**TASK DESCRIPTION**
The answer should contain all of the data, retyped without any alteration.

━━━ GIVEN INFORMATION ━━━

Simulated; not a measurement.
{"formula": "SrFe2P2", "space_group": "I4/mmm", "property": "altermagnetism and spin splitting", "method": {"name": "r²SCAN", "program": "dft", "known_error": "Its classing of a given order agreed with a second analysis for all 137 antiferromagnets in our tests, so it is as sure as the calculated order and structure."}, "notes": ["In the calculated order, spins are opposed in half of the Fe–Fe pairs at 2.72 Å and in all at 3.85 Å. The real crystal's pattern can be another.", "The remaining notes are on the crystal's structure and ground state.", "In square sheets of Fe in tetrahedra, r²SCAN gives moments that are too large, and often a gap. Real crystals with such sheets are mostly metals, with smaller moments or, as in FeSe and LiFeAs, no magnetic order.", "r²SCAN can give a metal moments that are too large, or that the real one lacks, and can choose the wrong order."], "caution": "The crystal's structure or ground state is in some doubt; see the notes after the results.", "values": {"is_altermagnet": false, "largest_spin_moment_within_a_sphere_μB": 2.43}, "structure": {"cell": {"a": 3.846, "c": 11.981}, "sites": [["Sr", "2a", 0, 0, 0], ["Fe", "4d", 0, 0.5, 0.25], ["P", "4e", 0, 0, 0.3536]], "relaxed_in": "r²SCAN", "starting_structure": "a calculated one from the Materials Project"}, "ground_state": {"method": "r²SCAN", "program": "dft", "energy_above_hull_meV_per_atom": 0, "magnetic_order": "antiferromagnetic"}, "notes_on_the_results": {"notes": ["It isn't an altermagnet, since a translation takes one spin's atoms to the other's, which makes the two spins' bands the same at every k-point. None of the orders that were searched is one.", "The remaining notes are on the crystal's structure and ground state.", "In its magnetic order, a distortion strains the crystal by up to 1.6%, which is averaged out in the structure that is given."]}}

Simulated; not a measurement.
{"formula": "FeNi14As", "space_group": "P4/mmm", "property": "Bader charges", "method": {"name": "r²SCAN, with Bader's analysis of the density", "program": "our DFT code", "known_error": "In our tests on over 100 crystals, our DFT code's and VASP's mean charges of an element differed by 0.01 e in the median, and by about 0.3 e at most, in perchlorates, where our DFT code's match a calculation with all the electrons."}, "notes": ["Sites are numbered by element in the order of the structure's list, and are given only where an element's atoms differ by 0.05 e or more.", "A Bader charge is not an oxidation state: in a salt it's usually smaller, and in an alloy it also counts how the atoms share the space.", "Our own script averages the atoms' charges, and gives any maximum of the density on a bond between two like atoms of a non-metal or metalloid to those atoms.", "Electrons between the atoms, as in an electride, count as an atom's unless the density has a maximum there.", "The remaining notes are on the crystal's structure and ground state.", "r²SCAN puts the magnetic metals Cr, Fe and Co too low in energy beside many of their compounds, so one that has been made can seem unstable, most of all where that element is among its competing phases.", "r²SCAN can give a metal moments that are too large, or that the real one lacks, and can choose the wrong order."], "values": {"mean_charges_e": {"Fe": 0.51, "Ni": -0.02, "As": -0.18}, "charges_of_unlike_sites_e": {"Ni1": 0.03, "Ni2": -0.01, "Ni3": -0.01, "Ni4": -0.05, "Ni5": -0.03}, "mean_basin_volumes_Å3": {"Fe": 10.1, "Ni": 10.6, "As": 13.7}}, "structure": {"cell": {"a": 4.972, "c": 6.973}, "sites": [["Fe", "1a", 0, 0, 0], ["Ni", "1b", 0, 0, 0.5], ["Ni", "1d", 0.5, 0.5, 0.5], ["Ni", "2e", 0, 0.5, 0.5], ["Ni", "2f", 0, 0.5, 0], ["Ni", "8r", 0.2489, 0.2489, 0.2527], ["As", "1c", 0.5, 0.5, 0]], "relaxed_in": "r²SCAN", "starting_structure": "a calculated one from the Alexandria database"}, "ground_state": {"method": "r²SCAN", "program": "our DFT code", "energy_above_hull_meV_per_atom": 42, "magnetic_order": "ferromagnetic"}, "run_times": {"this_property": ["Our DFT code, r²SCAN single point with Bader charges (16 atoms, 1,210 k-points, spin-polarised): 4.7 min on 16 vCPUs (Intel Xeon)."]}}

━━━

**TASK SOLUTION**
Simulated; not a measurement.
{"formula": "SrFe2P2", "space_group": "I4/mmm", "property": "altermagnetism and spin splitting", "method": {"name": "r²SCAN", "program": "dft", "known_error": "Its classing of a given order agreed with a second analysis for all 137 antiferromagnets in our tests, so it is as sure as the calculated order and structure."}, "notes": ["In the calculated order, spins are opposed in half of the Fe–Fe pairs at 2.72 Å and in all at 3.85 Å. The real crystal's pattern can be another.", "The remaining notes are on the crystal's structure and ground state.", "In square sheets of Fe in tetrahedra, r²SCAN gives moments that are too large, and often a gap. Real crystals with such sheets are mostly metals, with smaller moments or, as in FeSe and LiFeAs, no magnetic order.", "r²SCAN can give a metal moments that are too large, or that the real one lacks, and can choose the wrong order."], "caution": "The crystal's structure or ground state is in some doubt; see the notes after the results.", "values": {"is_altermagnet": false, "largest_spin_moment_within_a_sphere_μB": 2.43}, "structure": {"cell": {"a": 3.846, "c": 11.981}, "sites": [["Sr", "2a", 0, 0, 0], ["Fe", "4d", 0, 0.5, 0.25], ["P", "4e", 0, 0, 0.3536]], "relaxed_in": "r²SCAN", "starting_structure": "a calculated one from the Materials Project"}, "ground_state": {"method": "r²SCAN", "program": "dft", "energy_above_hull_meV_per_atom": 0, "magnetic_order": "antiferromagnetic"}, "notes_on_the_results": {"notes": ["It isn't an altermagnet, since a translation takes one spin's atoms to the other's, which makes the two spins' bands the same at every k-point. None of the orders that were searched is one.", "The remaining notes are on the crystal's structure and ground state.", "In its magnetic order, a distortion strains the crystal by up to 1.6%, which is averaged out in the structure that is given."]}}

Simulated; not a measurement.
{"formula": "FeNi14As", "space_group": "P4/mmm", "property": "Bader charges", "method": {"name": "r²SCAN, with Bader's analysis of the density", "program": "our DFT code", "known_error": "In our tests on over 100 crystals, our DFT code's and VASP's mean charges of an element differed by 0.01 e in the median, and by about 0.3 e at most, in perchlorates, where our DFT code's match a calculation with all the electrons."}, "notes": ["Sites are numbered by element in the order of the structure's list, and are given only where an element's atoms differ by 0.05 e or more.", "A Bader charge is not an oxidation state: in a salt it's usually smaller, and in an alloy it also counts how the atoms share the space.", "Our own script averages the atoms' charges, and gives any maximum of the density on a bond between two like atoms of a non-metal or metalloid to those atoms.", "Electrons between the atoms, as in an electride, count as an atom's unless the density has a maximum there.", "The remaining notes are on the crystal's structure and ground state.", "r²SCAN puts the magnetic metals Cr, Fe and Co too low in energy beside many of their compounds, so one that has been made can seem unstable, most of all where that element is among its competing phases.", "r²SCAN can give a metal moments that are too large, or that the real one lacks, and can choose the wrong order."], "values": {"mean_charges_e": {"Fe": 0.51, "Ni": -0.02, "As": -0.18}, "charges_of_unlike_sites_e": {"Ni1": 0.03, "Ni2": -0.01, "Ni3": -0.01, "Ni4": -0.05, "Ni5": -0.03}, "mean_basin_volumes_Å3": {"Fe": 10.1, "Ni": 10.6, "As": 13.7}}, "structure": {"cell": {"a": 4.972, "c": 6.973}, "sites": [["Fe", "1a", 0, 0, 0], ["Ni", "1b", 0, 0, 0.5], ["Ni", "1d", 0.5, 0.5, 0.5], ["Ni", "2e", 0, 0.5, 0.5], ["Ni", "2f", 0, 0.5, 0], ["Ni", "8r", 0.2489, 0.2489, 0.2527], ["As", "1c", 0.5, 0.5, 0]], "relaxed_in": "r²SCAN", "starting_structure": "a calculated one from the Alexandria database"}, "ground_state": {"method": "r²SCAN", "program": "our DFT code", "energy_above_hull_meV_per_atom": 42, "magnetic_order": "ferromagnetic"}, "run_times": {"this_property": ["Our DFT code, r²SCAN single point with Bader charges (16 atoms, 1,210 k-points, spin-polarised): 4.7 min on 16 vCPUs (Intel Xeon)."]}}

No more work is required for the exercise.